20 April 2021
The Incoterms are a series of pre-formulated clauses that business parties can include in their contracts. They relate to the international trade in goods and regulate in particular the transfer of risk and costs in connection with the delivery of goods from the seller to the buyer.
Nowadays they are widely used in international trade transactions. The International Chamber of Commerce ( ICC ) published the first version of the Incoterms in 1936. Since then, they have been updated approximately every ten years. The Incoterms 2020 are the ninth version of the clauses that appeared on September 10, 2019 and came into force on January 1, 2020. Like the Incoterms 2010, the Incoterms 2020 comprise eleven rules. With the Incoterms 2020, however, the DAT clause will no longer apply and the new DPU clause will be introduced. The Incoterms 2020 are therefore the following:
-
EXW ( EX Works )
-
FCA ( Free CArrier)
-
FAS ( Free Alongside Ship )
-
FOB ( Free On Board )
-
CFR ( Cost and FReight )
-
CIF ( Cost Insurance Freight )
-
DAP ( Delivered At Place )
-
DPU ( Delivered at Place Unloaded )
-
CPT ( Carriage Paid To )
-
CIP ( Carriage Insurance Paid )
-
DDP ( Delivered Duty Paid )
The newly created DPU clause replaced the DAT ( Delivered At Terminal ) clause , with no significant differences between the two clauses. The seller, who bears all transport costs, is obliged to unload the goods at the destination. All costs incurred after unloading are to be borne by the buyer. The seller bears the risk until arrival at the terminal. A terminal is to be understood as any destination, which can be a port or airport, for example. The change in Incoterms 2020 is intended to make this clear. DPU is the only Incoterms rule that obliges the seller to unload the goods. If, on the other hand, the seller is unable to organize the unloading of the goods, he should instead arrange a delivery to DAP.
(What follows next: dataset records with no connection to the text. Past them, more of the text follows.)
First-principles data

| crystal | space group | system | experiment | functional | remark | result |
|---|---|---|---|---|---|---|
| VPd2 | Immm | - | - | LDA | - | density of states N(E) averaged over approximately E<sub>F</sub> ± 0.2 eV 0.847 states/eV per atom; average v<sub>F</sub> 3.941 10⁵ m/s |
| C<sub>6</sub>H<sub>2</sub>B<sub>2</sub>Cl<sub>2</sub>O<sub>4</sub> | P-1 | - | volume 13.04 Å³/atom (100 K, diffraction) | LDA | - | cell volume per atom 11.8 Å^3/atom |
| C29H23OP | Cc | at 1 GPa | C29H23OP (Cc) at ambient pressure: volume 10.57 Å³/atom (273 K, diffraction) | r2SCAN+D3(BJ) | doubtful: the cell isn't fully relaxed | cell volume per atom 9.2 Å^3/atom |
| dinickel nitride | P4<sub>2</sub>/mnm | - | - | OFR2 | - | density of states N(E) averaged over approximately E<sub>F</sub> ± 0.2 eV 1.079 states/eV per atom |
| K2PdS2 | Cmc21 | - | - | PBEsol | - | D<sub>calc</sub> 3.396 g cm⁻³; mean NN distance 2.675 angstrom; a-axis lattice constant 3.612 angstrom; b lattice parameter 11.47 angstrom; cell parameter along the c axis 11.74 angstrom; average distance from the K site to the atoms in its nearest-neighbour shell 3.273 angstrom |
| NbTi<sub>6</sub>Mo | P4/mmm | - | - | PBEsol | - | density of states N(E) averaged over approximately E<sub>F</sub> ± 0.2 eV 1.990 states/eV per atom |
| Cu<sub>6</sub>SnWS<sub>8</sub> | F-43m | - | - | PBEsol | - | formation enthalpy -0.42 eV/atom |
| Ba2TlSbO6 | Fm-3m | -4.5% biaxial strain in the (001) plane | - | r²SCAN | - | energy difference ΔE with respect to the unstrained lattice 57.94 meV per atom; average in-plane stress (σ<sub>xx</sub> + σ<sub>yy</sub>)/2 (tensile > 0) -15.28 GPa |
| antiperovskite Li<sub>3</sub>SeH | - | - | - | SG4 | - | cell volume per atom 11.8 Å^3/atom |
| Pd<sub>6</sub>Ni | C2/m | - | - | HSE06 | - | density of states N(E) averaged over approximately E<sub>F</sub> ± 0.2 eV 0.512 states/eV per atom; spin polarization P close to the Fermi level -51.80 %; max. atomic spin moment m<sub>s</sub> 1.563 Bohr magnetons |
| InB<sub>3</sub>N<sub>4</sub> | Imm2 | - | - | r²SCAN | doubtful: the gap is so narrow that the bands may be inverted | effective mass of electrons 0.64 m₀ |
| Sn<sub>2</sub>GeTe<sub>3</sub> | C2/c | - | - | HSE06 | - | calculated E<sub>g</sub>^dir 0.281 eV |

Computed values

compound & case & theory & remark & min. d(Cu–Cu), intracluster [Å] & d$_{min}$(Cl_surf) [Å] & sum of the Bader charges of the cluster atoms [e] & net spin magnetization of the cluster by Hirshfeld partitioning [μB] & adhesion energy relative to the free cluster frozen in its supported geometry (positive = bound) [eV] \\
\hline
4-atom Cu cluster on Cl-covered Si(100)-(2×1), each dimer atom bearing one Cl & lowest flat-lying form & r2SCAN+rVV10 & an atom lies within the surface; the flat form isn't level & 2.30 & 2.22 & 0.13 & 0.0 & 5.12 \\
We ran LDA (VWN) on AuAl [#62] and found that its DOS near EF (about ±0.4 eV) is 0.240 states/eV per atom.
We ran HSE06 on the point defect O(C) (next to 3 Nb and 3 V) in TaNb4VC3 [#156] (1 of 12 replaced) and found that its DOS near EF (about ±0.4 eV) is 0.307 states/eV per atom.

hexagonal AlBBaF<sub>2</sub>O<sub>3</sub> (space group #176) by r2SCAN meta-GGA → net moment 0.00 μB/atom
triclinic CsHTe·H<sub>2</sub>O (space group #1) by r2SCAN meta-GGA → energy of formation -0.84 eV/atom
MgPtSn (space group R-3m) by r2SCAN, for the best-conducting or the mean polarisation → energy of the lowest plasmon for the best-conducting or the mean polarisation 14.79 eV
tetragonal GaInTe<sub>4</sub>Tl<sub>2</sub> (space group #121) by r2SCAN+rVV10 → energy of formation -0.46 eV/atom
monoclinic CuP<sub>3</sub>Si<sub>2</sub> (space group #9) by HSE06+D3 → net moment 0.00 μB/atom
RuRhSb2 (space group P21/m), element: Sb by PBEsol, harmonic → lowest optical phonon at Γ (negative if imaginary) by PBEsol 83 cm⁻¹, highest phonon at Γ without the LO shift by PBEsol 245 cm⁻¹, lowest phonon among the waves that double the cell (negative if imaginary) by PBEsol 60 cm⁻¹, most imaginary phonon (negative, or 0 if there is none) by PBEsol 0 cm⁻¹, top of the phonon spectrum by PBEsol 254 cm⁻¹, mean phonon frequency by PBEsol 159 cm⁻¹
orthorhombic CdCu<sub>2</sub>HgIn<sub>2</sub> (space group #51) by a learned potential, at 300 K with vibrations, on a structure that the potential relaxed and DFT didn't → volume at 300 K with vibrations by a learned potential 20.36 Å³ per atom
rhombohedral B<sub>2</sub>Na<sub>2</sub>O<sub>6</sub>Ti (space group #148) by r2SCAN meta-GGA → energy of formation -2.69 eV/atom
SrCaPt (space group F-43m) by GGA-PBEsol → energy of formation -0.63 eV/atom
trigonal BiHI<sub>2</sub>La (space group #164) by r2SCAN meta-GGA → net moment 0.00 μB/atom
orthorhombic Ba<sub>2</sub>O<sub>4</sub>Ti (space group #63) by HSE06 hybrid DFT → theoretical band gap 3.46 eV
Ag3TeI (space group Pc) by r2SCAN with spin-orbit coupling → Rashba coefficient of the valence edge in r2SCAN 1.29 eV Å, valley splitting of the valence edge in r2SCAN 0.000 meV
monoclinic AlMgN<sub>3</sub>Si (space group #4) by GGA-PBEsol → density 3.17 g/cm³
orthorhombic AgSr (space group #63) by GGA-PBEsol → resistivity at 300 K of a square wire 8 nm wide 16.8 μΩ cm
orthorhombic Ge<sub>2</sub>Os<sub>2</sub>Sn (space group #60) by r2SCAN+rVV10 → density 12.99 g/cm³, energy above competing phases 93 meV/atom, cohesive energy 5.71 eV/atom
ZrTaN2 (space group R-3m) by r2SCAN meta-GGA → volume 11.3 Å³/atom
cubic perovskite BaNbO3 (space group Pm-3m) by r2SCAN meta-GGA → plasma energy in r2SCAN 4.67 eV, resistivity at 300 K of a square wire 8 nm wide in r2SCAN 20.6 μΩ cm, phonon-limited resistivity at 77 K by Ziman's formula in r2SCAN 0.51 μΩ cm, rise of the phonon-limited resistivity with temperature at 300 K in r2SCAN 0.50 % per K, Drude lifetime of the electrons at 300 K in r2SCAN 22.6 fs, ratio of the highest to the lowest resistivity by direction in r2SCAN 1
tetragonal O<sub>2</sub>PrSmTe (space group #129) by r2SCAN meta-GGA (remark: 4f levels left out) → theoretical least direct gap 2.50 eV
tetragonal CaPd<sub>2</sub>Ti (space group #123) by anisotropic Eliashberg theory in r2SCAN → superconducting temperature by anisotropic Eliashberg theory in r2SCAN 0.0 K
NaAlSeS (space group Pna21), temperature: 300 by r2SCAN meta-GGA → lattice thermal conductivity in its best direction at 300 K by the Boltzmann equation in r2SCAN 1.60 W/(m K), mean lattice thermal conductivity with one isotope of each element at 300 K by the Boltzmann equation in r2SCAN 1.23 W/(m K), share of the heat-carrying phonons' scattering that is by four-phonon collisions at 300 K by the Boltzmann equation in r2SCAN 28 %, free path beyond which half of the heat is carried at 300 K by the Boltzmann equation in r2SCAN 19.3 nm
monoclinic O<sub>2</sub>Sb<sub>2</sub>Se<sub>3</sub>Sr<sub>2</sub> (space group #15), gap: HSE06, wavelength: 589, thickness: 500 by an independent-particle absorption spectrum with spin-orbit coupling (r2SCAN, with HSE06's shift) → theoretical height of the onset of absorption above the band gap with spin-orbit coupling 0.06 eV, refractive index at 589 nm with spin-orbit coupling 4.02, birefringence at 589 nm with spin-orbit coupling 2.411
monoclinic AlNbO4 (space group C2/m) by HSE06 hybrid DFT → theoretical band gap 4.67 eV
monoclinic BiBrS (space group #12) by r2SCAN+rVV10 → lowest optical vibration at Γ 42 cm⁻¹, highest vibration at Γ, with the longitudinal shift 305 cm⁻¹, mean frequency of the polar vibrations 57 cm⁻¹
orthorhombic AlHf<sub>3</sub>N (space group #63) by r2SCAN+rVV10, from the optical spectrum → plasma energy of the free electrons 3.98 eV
tetragonal AlZn (space group #123) by r2SCAN meta-GGA → density 5.01 g/cm³, energy above competing phases 45 meV/atom, cohesive energy 2.49 eV/atom, states at Fermi level 0.30 per eV per atom
tetragonal Ga<sub>2</sub>Li<sub>2</sub>MgZn (space group #141) by r2SCAN meta-GGA → volume 15.6 Å³/atom
BaZnAsH (space group P4/nmm) by r2SCAN with independent particles and r2SCAN's gap → electronic permittivity by independent particles 8.66, spread of the onset of absorption between polarisations 0.16 eV
orthorhombic BaGe<sub>6</sub> (space group #63) by r2SCAN meta-GGA → share of sunlight that a flat surface absorbs 46 %, plasmonic quality −ε1/ε2 at 555 nm 0.00, reflectance at 555 nm 53 %, transmittance of daylight through a film 10 nm thick 17 %, contrast of the reflectance between polarisations at 555 nm 10 points, ratio of the second-greatest to the greatest of the three principal plasma energies 0.25
cubic Cl<sub>6</sub>CuRb<sub>2</sub>Sb (space group #225) by r2SCAN+rVV10 → volume 26.6 Å³/atom
Si2SeS3 (space group P2221) by vdW-DF-cx → energy of formation -0.59 eV/atom
tetragonal NiPtZn<sub>2</sub> (space group #139) by r2SCAN meta-GGA → net moment 0.00 μB/atom
tetragonal BaBiPo<sub>8</sub> (space group #107) by r2SCAN+rVV10 → energy of formation -0.32 eV/atom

formula & space group & case & method & remark & highest zone-center phonon frequency [cm⁻¹] & experiment \\
\hline
B₂FeInO₆ & R-3 & uniaxial strain ∥ [11-20]: +1% & HSE06 & not the ground state; without LO-TO splitting & 1253 & - \\
Rb2Ga2SiGe & P-6m2 & +3% biaxial strain in the (0001) plane & r²SCAN & without LO-TO splitting & 314 & - \\
BKLi₂P₂ & I4/mmm & - & PBEsol & without LO-TO splitting & 1132 & - \\
CsHgInBr6 & P312 & - & r²SCAN & without LO-TO splitting & 181 & - \\
Al₂CuPt₃ & P3m1 & - & PET-MAD-S 1.6 (machine-learned potential) & without LO-TO splitting & 424 & - \\
ordered Mg₁.₅Hg₀.₅MnS₃ & P3m1 & - & r²SCAN & not the ground state; without LO-TO splitting & 398 & - \\
In4AlN4Sb & R3m & - & PBEsol & without LO-TO splitting & 719 & - \\
NbPt₄ & I4/m & - & PBEsol & without LO-TO splitting & 180 & - \\
CoMo₃ & Immm & uniaxial strain ∥ [001]: +0.5% & EAM (force field) & without LO-TO splitting & 267 & - \\
AgCdCu & I4mm & - & HSE06 & without LO-TO splitting & 153 & - \\
ordered Mg₀.₈Zn₀.₂O & I4/m & ε_biax = +1.5% in the (100) plane & PBEsol & without LO-TO splitting & 522 & - \\
delta-AuSn & P63/mmc & +2% uniaxial strain along [1-100] & r²SCAN & doubtful: the k-mesh, or the interpolation on it, may be too coarse; without LO-TO splitting & 158 & - \\
ZnRh2In & Fm-3m & on the lattice of FeRh2In & MACE-MPA-0 (machine-learned potential) & without LO-TO splitting & 188 & - \\
ordered Sn₀.₁₂₅Ge₀.₆₂₅Si₀.₂₅ & Cmm2 & ε_biax = +1.5% in the (001) plane & r²SCAN & without LO-TO splitting & 378 & - \\
GeMgS₂ & R-3m & - & PET-OMat-S (machine-learned potential) & without LO-TO splitting & 264 & - \\
BrCl₃I₈ & P1 & ε_biax = -2.25% in the (100) plane & rVV10 & without LO-TO splitting & 287 & - \\
Hf₂Pt₃ & I4/mmm & - & r²SCAN & without LO-TO splitting & 174 & - \\
GeO₈P₂Sr & C2/m & uniaxial strain ∥ [010]: -0.5% & r²SCAN & without LO-TO splitting & 1210 & - \\
Ga₅InSSe₅ & Cm & P = 4 GPa & PET-OMAD-S+D3(BJ) (machine-learned potential) & without LO-TO splitting & 345 & - \\
CsIO₃ & Pmn2₁ & - & PBE0-1/3+SOC & without LO-TO splitting & 851 & - \\
Ge₂SnTe₃ & Cm & - & rev-vdW-DF2 & without LO-TO splitting & 147 & - \\
Cd3Hg2Zn3S8 & P3m1 & - & r²SCAN & without LO-TO splitting & 335 & - \\
2H-AlCuO₂ & - & - & r²SCAN & without LO-TO splitting & 862 & AlCuO2 (delafossite, R-3m): highest zone-centre phonon 767 cm⁻¹ (powder, Raman spectroscopy) \\
B₂CuMo₂ & Immm & - & MACE-MPA-0 (machine-learned potential) & without LO-TO splitting & 679 & - \\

First-principles data

* strontium magnesium germanide SrMgGe [Pnma], (100) slab, thickness t = 15.5 Å: LDA work function 4.2 eV
* CaCoF4 [I41/a], (001) surface, 10.9 Å film: HSE06 calculated band gap 5.3 eV
* tin selenide SnSe5 [C2/m], 2D sheet, 2-layer-thick film: TASK electron affinity 4.8 eV
* strontium magnesium copper arsenide Sr2MgCu3As4 [C222], Au on the Cu site (5-fold site), 1/9 substitution: r²SCAN substitution energy 0.3 eV
* strontium copper zinc germanide SrCuZnGe2 [P4/nmm], (100) slab, thickness t = 6.4 Å: HSE06 work function 3.9 eV
* NaAlH4 [I41/a], (101) surface, 4.5 Å film: HSE06 calculated smallest direct gap 6.047 eV
* In-Cu-Sn compound In2Cu2Sn [C2/c], (001) slab, thickness t = 8.6 Å: HSEsol (remark: doubtful: it includes the strain energy of another functional's geometry) surface energy 1.0 J/m²
* BaSr3Cu2 [C2/m], Zn substituting for Cu (site 2 of 2), 1 in 12: r²SCAN lattice constant a 19.40 Å, lattice constant b 4.397 Å, lattice constant c 14.13 Å, mean distance from the doped site to its 2 nearest neighbours 2.510 Å, change in volume per atom 0.393 %
* VPt3S3Se5 [Cm]: r2SCAN+D3(BJ) formation energy -0.5 eV per atom
* RhTaO4 [P2/c], (001) surface, 10.2 Å film: r²SCAN surface energy 1.8 J/m²
* InGaSSe [Pmn21]: LDA hole mass (harmonic mean over directions) 0.376 m_e
* Ta-V-W-Mo compound TaVW4Mo2 [P-4m2], neutral vacancy on the W sublattice (site 3 of 3), relative to the pure elements, supercell of 32 atoms: TM (remark: doubtful: it includes the strain energy of another functional's geometry) formation energy 4.4 eV
* SiSTe [P-1], Sb on the Si site, 1/12 substitution: DD-PBE0 calculated widest gap near the Fermi level 1.106 eV, largest spin moment on one atom 0.220 μB
* barium iridium nickel silicide BaIrNiSi2 [I-4m2], Ru on the Ir site, 1/5 substitution: r²SCAN lattice constant a 3.954 Å, lattice constant c 12.88 Å, mean distance from the doped site to its 4 nearest neighbours 2.308 Å, change in volume per atom -0.228 %
* Ca3InNSb2 [Immm], Ge on the Sb site, 1/10 substitution: MACE-MPA-0 (machine-learned potential) substitution energy 1.3 eV
* magnesium zinc sulfide Mg2Zn3S5 [I-4m2]: r2SCAN+D3(BJ) volume 20 Å³ per atom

Both the CIF and the CIP clause relate to the insurance coverage of the goods. Under CIP, the seller delivers to the carrier, but pays for the transport and insurance to the named destination. The CIF clause does the same, but can only be used for sea transport where the destination is always a port and the delivery is on a ship. Under the Incoterms 2010, the seller was obliged to take out basic insurance that included ICC-C ( Institute Cargo Clauses) and included minimum insurance protection against explicitly mentioned damaging events. However, this insurance turned out to be unsuitable for finished goods. The CIP clause is often used for such goods. For this reason, the insurance requirements under the CIP clause according to Incoterms 2020 have been increased. ICC-A ( Institute Cargo Clauses ) insurance cover , which covers all risks, is now required . The insurance requirements under the CIF remain unchanged.
The FCA clause was changed in Incoterms 2020 to include an additional option. The parties can now agree that the buyer can instruct the carrier to issue an on-board bill of lading for the seller. The background to the change were complaints about the use of the FOB clause, which is often used for container shipments. The seller typically has no control over the container after it has arrived in port. Nevertheless, he still bears the risk for the container until it is loaded onto the ship. To avoid the problem, it is recommended that delivery be agreed under FCA. In contrast to a delivery according to the FOB clause, however, it has been difficult for a buyer to get an on-board bill of lading under FCA, which is typically required to receive a letter of credit and thus secure the payment. However, such a possibility exists under the new FCA clause. It is already warned that this is not a final, but only an interim solution, as long as the submission of an on-board bill of lading is required for a letter of credit.
The cost presentation is clearer in the Incoterms 2020. All costs related to certain Incoterms clauses can be found in Article A9 / B9. This helps to clarify the distribution of costs between buyer and seller.
Incoterms 2020 no longer assume that a third party, a freight forwarder, will transport the goods between the seller and buyer. In the Incoterms 2020, however, it is taken into account that the seller and / or the buyer can carry out the transport with their own means of transport. This change can be seen in the clauses FCA, DAP, DPU and DDP.
In the Incoterms 2020, the presentation of the obligations and costs in relation to the requirements for transport safety is also clearer. The related obligations are specifically provided for in Articles A4 and A7, while the relevant costs are regulated in general cost articles A9 / B9.
The eleven Incoterms 2020 clauses are divided into two groups. The type of delivery is decisive for the division. The larger group contains seven clauses that can be used regardless of the mode of transport. These are the following: EXW, FCA, DAP, DPU, CPT, CIP, DDP. However, the four clauses of the second group can only regulate transport in inland and sea transport and may not be used for transport by road, air or rail. These are: FAS, FOB, CFR, CIF.
Even after the Incoterms 2020 come into force, the parties can still agree to apply the previous Incoterms 2010. However, such an agreement must be clear so that it is clear to all parties which terms and conditions apply.